Segments of the calcified green macroalgae Halimedia look like oatmeal flakes in sand samples.

(Garden Key, Dry Tortugas, Florida, USA)

Red Algae

Fossil Sand

 Fossil sands are also considered biogenic sands as they contain the fossilized remains of shells and the skeletons of marine organisms that lived in ancient oceans.

Fossil shark teeth are found in New Mexico. where the Western Interior Seaway (Cretaceous Seaway) used to flow. This seaway stretched from the Rockies east to the Appalachian Mountains, and reached from the Arctic Ocean to the Gulf of Mexico. The sea existed for 34 million years from about 100 million years ago to 66 million years ago. 

(Shark Tooth Ridge, New Mexico, USA)

This sample includes grains eroded off the bluff coast on Lake Michigan, north of Chicago. The bluffs are the terminal end of a glacial moraine and contain quartz and other minerals carried by the glaciers. The sample also includes fossils transported by the glaciers – crinoid rings and bryozoans (the grains with pores). These fossils are evidence of the marine life in the warm shallow sea that covered the region ~420 million years ago.

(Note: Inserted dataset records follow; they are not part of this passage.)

First-principles data

Compound & Space group & Case & Theory & Remark & Result & observed \\
\hline
MoO6W & P4/mmm & at 2.5 GPa & r²SCAN & - & change in volume -1.005 % & - \\
CoMnOS & Cm & - & GGA-PBE & - & lattice constant a 5.956 Å; lattice constant b 3.292 Å; lattice constant c 5.618 Å; density 4.912 g/cm³; mean distance to the nearest neighbour 2.007 Å; β of the conventional cell 96.23 ° & - \\
Li2O5Si2 & Ccc2 & +3% biaxial strain in the (001) plane & HSE06@PBE & - & computed band gap 6.93 eV & - \\
S8TaW3 & Cm & - & LDA & - & volume 16.9 Å³/atom & - \\
Hf2V3Ru & P63/mmc & - & GGA-PBE & - & net magnetic moment 0.00 μB/atom & - \\
FeNi6Pt & Fm-3m & -3% uniaxial strain along [111] & GGA-PBEsol & - & volume 11.0 Å³/atom & - \\
GeNi2Si & Pmc21 & -1.5% uniaxial strain along [100] & GGA-PBEsol & - & volume 12.4 Å³/atom & - \\
AgCo2Pd & P2/m & - & PET-OMat-S (machine-learned potential) & without LO-TO splitting & highest zone-center phonon frequency 256 cm-1 & - \\
CdI2-type HfSe2 & - & +3% biaxial strain in the (0001) plane, other dimensions held & LAK & - & computed smallest direct gap 1.693 eV & unstrained HfSe2 (1T, P-3m1): smallest direct gap 2.02 eV (reflectivity) \\
Sn2V & P6422 & +2.4% uniaxial strain along [0001] & GGA-PBE & - & net magnetic moment 0.25 μB/atom & - \\
SSeSn2 & R-3m & - & GGA-PBEsol & - & shear modulus (Hill average) 32.56 GPa; Young's modulus (Hill average) 82.41 GPa; elastic constant C11 100.6 GPa; elastic constant C12 30.12 GPa; elastic constant C13 45.79 GPa; elastic constant C33 82.75 GPa & - \\
Ba2O6PbZr & Fm-3m & on the lattice of Ba2ZrTiO6 & GGA-PBE & - & computed smallest direct gap 3.163 eV & - \\
Li2O6SnTe & R3 & - & GGA-PBE & - & bulk modulus 125 GPa & - \\
CSi & P3m1 & - & r²SCAN+rVV10 & doubtful: it includes the strain energy of another functional's geometry & formation energy 0.52 eV/atom & CSi (3C, F-43m): formation enthalpy -62.7 kJ/mol (298 K) \\
MoN2Nb & P3m1 & at 12 GPa & GGA-PBE & - & density of states within about 0.2 eV of the Fermi level 0.611 states/eV per atom; mean Fermi velocity 3.048 10⁵ m/s & - \\
CuIn2 & Fm-3m & -0.8% uniaxial strain along [001] & PET-OMat-S (machine-learned potential) & - & lowest optical phonon at the zone centre (negative if imaginary) 110.7 cm⁻¹ & - \\
ScZnInO4 & R3m & - & GGA-PBEsol & - & hole mass (harmonic mean over directions) 1.886 m_e & - \\
NbReS2Te2 & - & 2D sheet, +2.4% biaxial strain in its plane & HSE06 & - & computed band gap 0.98 eV & - \\
Al2GaInSe6 & R3 & - & HSE06@PBE & - & computed smallest direct gap 1.292 eV & - \\
ScGaAlN3 & Imm2 & -1% biaxial strain in the (001) plane & LDA & - & volume 9.3 Å³/atom & - \\
HfNi2Si2 & I4/mmm & at 6 GPa & GGA-PBE & - & lattice constant a 3.707 Å; lattice constant c 9.617 Å; density 8.849 g/cm³; mean distance to the nearest neighbour 2.367 Å; shortest distance from Ni to its first shell of neighbours 2.244 Å; longest distance from Ni to its first shell of neighbours 2.244 Å & - \\
C6Co9Gd2 & P6/mmm & - & PBE+U & - & net magnetic moment 0.81 μB/atom & - \\
CNZr2 & R-3m & - & revTPSS & doubtful: it includes the strain energy of another functional's geometry & energy relative to the Fmmm structure 2.29 meV/atom & - \\
AlCuRu & F-43m & -3% biaxial strain in the (111) plane & vdW-DF2 & - & energy relative to the unstrained cell 6.187 meV/atom; mean in-plane stress, positive in tension -1.967 GPa & - \\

(Lake Michigan. Tower Beach, Winnetka, Illinois. USA)

Between about 56 to 33.9 million years ago, a warm tropical sea covered much of what is now north-central France. The marine basin, the Paris Basin, is famous for its shell sands. Scientists have recorded over 1100 species from this site: gastropods, bivalves, forams, coral and more.

(Bois-Gouët, France)

This fossil sample includes lacy and rod-shaped bryozoans, crinoid rings and columns plus a shark tooth.

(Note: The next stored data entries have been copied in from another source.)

r2SCAN gives Pd₃Pb₂Te₂ (Pmmn) an unscreened free-carrier plasma energy ħω_p of 3.07 eV, a smallest principal Drude plasma energy ħω_p of 2.56 eV, an energy of the lowest plasmon mode of 11.37 eV, a solar absorptance αs (opaque) of 49 %, a visible light transmittance of a 10 nm film of 26 % and an energy width ΔE of the hyperbolic window of 0.00 eV.
r²SCAN+rVV10 gives La₃BiTe₂ (Cmmm) an unscreened free-carrier plasma energy ħω_p of 3.88 eV, a smallest principal Drude plasma energy ħω_p of 3.59 eV, an energy of the lowest plasmon mode of 10.51 eV, a solar absorptance αs (opaque) of 61 %, a visible light transmittance of a 10 nm film of 56 % and an energy width ΔE of the hyperbolic window of 0.00 eV.
r²SCAN+rVV10 gives Rb₂SrI₃Br (Immm) a c-axis hole effective mass of 2.1 m_e, an effective mass of holes in the b direction of 2.2 m_e and an a-axis hole effective mass of 6.1 m_e.
r²SCAN+rVV10 predicts that YBr₃ (R-3) has an electric field gradient (EFG) Vzz at yttrium nuclei of 0.58 ×10²¹ V/m², an EFG asymmetry parameter η at the Y site of 0.00, an electric field gradient (EFG) Vzz at bromine nuclei of -9.85 ×10²¹ V/m², an EFG asymmetry parameter η at the Br site of 0.17, a magnitude of e²qQ/h at the Br site of 73.5 MHz and a highest nuclear quadrupole resonance frequency of bromine of 36.9 MHz.
r²SCAN+U gives Ni₂MnGeO₆ (R3) a nickel 3d occupation number per atom of 8.2, a normalized first moment of the occupied Ni 3d projected density of states about the VBM of -2.74 eV, a manganese 3d occupation number per atom of 4.8, a normalized first moment of the occupied Mn 3d projected density of states about the VBM of -4.63 eV, a germanium 4s occupation number per atom of 0.6 and a normalized first moment of the occupied Ge 4s projected density of states about the VBM of -8.57 eV.
r²SCAN+rVV10 gives Na₂Y₂UTe₆ (C2/m) a volume of 33.6 Å³/atom.
r2SCAN gives CaTeO₄ (P2₁/c) a ΔE(VB1–VB2) of 0.24 eV.
r2SCAN predicts that Cs₂KCdF₅ (Immm) has a ΔEf of -2.73 eV/atom.
r2SCAN gives Ta₁₄Pt (P4₂/mnm) a Ta 5d PDOS at EF (states/eV/Ta atom) of 0.63 and a Pt 5d PDOS at EF (states/eV/Pt atom) of 0.23.
r2SCAN gives NbMoGaC (P-3m1) a wavelength at the reflectance minimum of 600 nm and a R_min at the reflectivity dip of 44 %.
r²SCAN+rVV10 predicts that Ba₂La₄As₃O₂ (I4/mmm) has an elastic constant C11 of 116 GPa, an elastic constant C12 of 56.0 GPa, an elastic constant C13 of 30.2 GPa, an elastic constant C33 of 103 GPa, an elastic constant C44 of 22.9 GPa and an elastic constant C66 of 41.4 GPa.
r2SCAN predicts that Sr₄Zn₂AlSi₅ (P-6m2) has a C_abs/V of a small sphere in water (400–700 nm) of 13 μm²/μm³ and a C_abs/V of a small sphere in water (700–1350 nm) of 8.7 μm²/μm³.
r2SCAN gives Ba₅Ta₂O₉(O₂) (C2/c) a ⟨q_Bader⟩(Ba) of 1.60 e, a ⟨q_Bader⟩(Ta) of 2.90 e and a ⟨q_Bader⟩(O) of -1.25 e.
r2SCAN gives Y₅PdIn₂ (Pbam) a ΔEf of -0.57 eV/atom.
r2SCAN gives K₃ScSb₂O₆ (P-3m1) an electron effective mass in the ab plane of 0.74 m_e and an effective mass of electrons along the crystallographic c axis of 0.98 m_e.
r2SCAN gives ScMgSn₂ (P4/mmm) a reflectivity at 450 nm of 57 %, a reflectivity at 550 nm of 60 %, a reflectivity at 633 nm of 66 % and a reflectivity at 650 nm of 67 %.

(Cedar Creek Reservoir, Alabama, USA)

Other Non-biogenic Carbonate Grains

 Ooids (sometimes called oolites) are hard, orb shaped grains that are inorganic is origin. Oolites look polished and resemble fish roe. Ooids form when thin, concentric layers of calcium carbonate form around a nucleus, such as a tiny shell fragment or a bit of fecal matter. They form in shallow, supersaturated carbonate environments. They are pretty rare: they are found in Great Salt Lake, Utah, in the Bahamas, the Persian Gulf and Red Sea plus a few other places. They are also found in the fossil record, i.e. oolitic limestone..

Oolitic Sand

(Antelope Island, Great Salt Lake, Utah, USA)

Glauconite Sand

Glauconite is a distinctive patchy green mineral. Grains are irregular in shape. They form in shallow marine environments where minerals are altered by seawater.

(Conecuh River, Andalusia, Alabama, USA)

Gypsum Sand

Gypsum is an evaporative mineral (calcium sulfate) that forms the dunes at White Sands National Park in New Mexico. Over millions of years, rising and falling sea levels left behind gypsum on the sea floor. As the climate became hotter and drier, the lake evaporated leaving the gypsum. Wind blew the smaller "grains" to create the dune.

(White Sands, Tularosa Valley, New Mexico, USA)

(Playa Mar de Cristal, Islas Menores, Murcia, Spain)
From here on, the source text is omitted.